Now these seem like great building blocks for my goal. I would like to gather text in order. Abstractly, as if a blinking text cursor was being commanded to move by a person holding down the right arrow on a keyboard. As the text cursor moves over objects it is storing them by several indexes labeling the # of the object and the type of the object.

Say I have the sub functions paragraph_read and table_read. Say the document has this order of objects: . I'd like to go through these and perform my sub functions in this order: paragraph_read, paragraph_read, table_read, paragraph_read

I would like to know if my program can move through a document object by object like a cursor swiping right.

Help is greatly appreaciated. Thanks.

-Chris


Solution

  • UPDATE

    There are some new methods in python-docx that take care of much of the detail here:

    Document.iter_inner_content() - provides access to the Paragraph and Table objects in a document, in document order:

    for block_item in document:
        if isinstance(block_item, Paragraph):
            ... process paragraph ...
        elif isinstance(block_item, Table):
            ... process table ...
    

    A table cell is also a block-item container and has the same method. This allows recursing into tables if you want that.

    Header and Footer objects are also block-item containers and have this method.

    A Section is not a block-item container per-se, but does have this method for when you want to iterate through the document section-by-section.


    You need to add this function to your code somewhere convenient:

    from docx.document import Document
    from docx.oxml.table import CT_Tbl
    from docx.oxml.text.paragraph import CT_P
    from docx.table import _Cell, Table
    from docx.text.paragraph import Paragraph
    
    
    def iter_block_items(parent):
        """
        Yield each paragraph and table child within *parent*, in document
        order.
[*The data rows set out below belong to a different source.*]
compound, space group, functional, share of the equilibrium shape on {001} [%]
Nb₅Pd₄P₄, I4/m, r2SCAN, 2.8
La₄Bi₂O, P4/nmm, r2SCAN+rVV10, 29.8
Ti₄NbNi₄P₄, I4/m, r2SCAN, 3
Nb3P, P42/n, r2SCAN, 2.7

First-principles data

With PBE+U, we obtain for rhombohedral Li₄Fe₃NiO₈ (R-3m, rhombohedral) a lattice constant a of 5.914 angstrom and a cell parameter along the c axis of 14.63 angstrom.
With PBE, we obtain for InGa2N2As (I-4m2) a volume per atom of 17 Å³/atom.
With vdW-DF2, we obtain for ScAl3N4 (Cm) (-1% biaxial strain in the (100) plane) a me* of 1.10 m_e.
Calculations on orthorhombic indium(I) bromide (Cmcm, orthorhombic) with PBEsol yield a volume per atom of 30 Å³/atom. When InBr (Cmcm) is measured, the volume is 32.67 Å³/atom (diffraction).
With PBE, we obtain for Ba2TiRuO6 (Amm2) (remark: doubtful) a total magnetic moment per atom of 0.1 μB per atom.
With rev-vdW-DF2, we obtain for Mo2SSe3 (P3m1) (+3% biaxial strain in the (0001) plane) a volume per atom of 21 Å³/atom.
With WC, we obtain for α-cesium tin tribromide (-1% strain applied along the [110] axis) a reciprocal of the direction-averaged inverse hole effective mass of 0.059 m_e.
With PBEsol, we obtain for tetragonal NaCrN₂ (I-42d, tetragonal) a D(E) averaged from about 0.2 eV below to about 0.2 eV above EF of 0.525 states/eV per atom, a spin polarization near EF of 11.16 % and a maximum local spin moment of 0.698 μ_B.
Calculations on rhombohedral SrMgBr₄ (R-3m, rhombohedral) with PBE yield a reciprocal of the direction-averaged inverse hole effective mass of 1.203 m_e.
With LDA, we obtain for AlNbN2Br2 (Pm) (+1% biaxial strain in the (100) plane) a calculated smallest direct gap of 1.849 eV.
With PBE, we obtain for rhombohedral CdCuO₂ (R3m, rhombohedral) (uniaxially strained by +1% along [0001], zero transverse strain) a total magnetic moment per atom of 0.1 μB per atom.
With PBEsol, we obtain for rhombohedral ZrTaC₂ (R-3m, rhombohedral) (+2.4% strain applied along the [0001] axis) a D(E) averaged from about 0.2 eV below to about 0.2 eV above EF of 0.287 states/eV per atom, an average band velocity magnitude at EF of 7.253 10⁵ m/s, a strain energy per atom of 9.056 meV per atom and an axial stress under uniaxial loading (tensile positive) of 10.51 GPa.
With PW91, we obtain for orthorhombic TiCoCu₂ (Pmmm, orthorhombic) an average band velocity magnitude at EF of 3.168 10⁵ m/s, a spin polarization near EF of -21.26 % and a maximum local spin moment of 0.684 μ_B.
With PBEsol, we obtain for rhombohedral GaIn₂AlO₆ (R3, rhombohedral) a me* of 0.23 m_e.
Calculations on a sheet of WMoO6 with rVV10 (remark: doubtful) yield an ionization potential (IP) of 8.9 eV.
Calculations on MgZn4CdO6 (P3m1) (-0.8% biaxial strain in the (0001) plane) with PET-OMAD-S+D3(BJ) (machine-learned potential) yield a volume per atom of 12 Å³/atom.
Calculations on Pt3ZnO6 (Cmmm) with rSCAN yield a me* of 1.65 m_e.
With PET-OMat-S (machine-learned potential), we obtain for tetragonal WMoC (I-4m2, tetragonal) a volume per atom of 13 Å³/atom.
Calculations on Ag3Cu3Pb2 (Pmm2) with LDA yield a density ρ of 11.47 g/cm3, a mean nearest-neighbor separation of 2.663 angstrom, a lattice constant a of 4.383 angstrom, a cell length b of 5.766 angstrom, a cell parameter along the c axis of 5.318 angstrom and an average distance from the Pb site to its 12 nearest neighbors of 2.949 angstrom.
Calculations on trigonal AuCu₅Br₆ (P3m1, trigonal) with GFN1-xTB (tight binding) (remark: without LO-TO splitting) yield a highest-frequency Γ mode without LO–TO splitting of 194 cm^-1.
Calculations on orthorhombic aluminium titanate (Cmc2₁, orthorhombic) (+2% strain applied along the [010] axis) with rigid-ion Morse (force field) yield a volume per atom of 10 Å³/atom.
With LDA, we obtain for cubic MgMn₂Se₄ (Fd-3m, cubic) (magnetic ordering: ferromagnetic) a volume per atom of 20 Å³/atom.
Calculations on monoclinic TaNb₂VO₁₀ (Pm, monoclinic) (external pressure of 4 GPa) with PBEsol yield a maximum distance from O to its first-shell neighbors of 2.169 angstrom and a (V − V0)/V0 of -2.244 %.
With PBEsol, we obtain for Ni2HfTiO6 (R3) (+1.6% biaxial strain in the (0001) plane) a maximum local spin moment of 1.526 μ_B.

Each returned value is an instance of either Table or
        Paragraph. *parent* would most commonly be a reference to a main
        Document object, but also works for a _Cell object, which itself can
        contain paragraphs and tables.
        """
        if isinstance(parent, Document):
            parent_elm = parent.element.body
        elif isinstance(parent, _Cell):
            parent_elm = parent._tc
        else:
            raise ValueError("something's not right")
    
        for child in parent_elm.iterchildren():
            if isinstance(child, CT_P):
                yield Paragraph(child, parent)
            elif isinstance(child, CT_Tbl):
                yield Table(child, parent)
    

    Then you use it like this:

    document = Document('my_document.docx')
    
    for block_item in iter_block_items(document):
        if isinstance(block_item, Paragraph):
            do_paragraph_thing(paragraph=block_item)
        elif isinstance(block_item, Table):
            do_table_thing(table=block_item)
        else:
            # raise an exception or do nothing or whatever. This branch would
            # only be reached on an unforeseen error.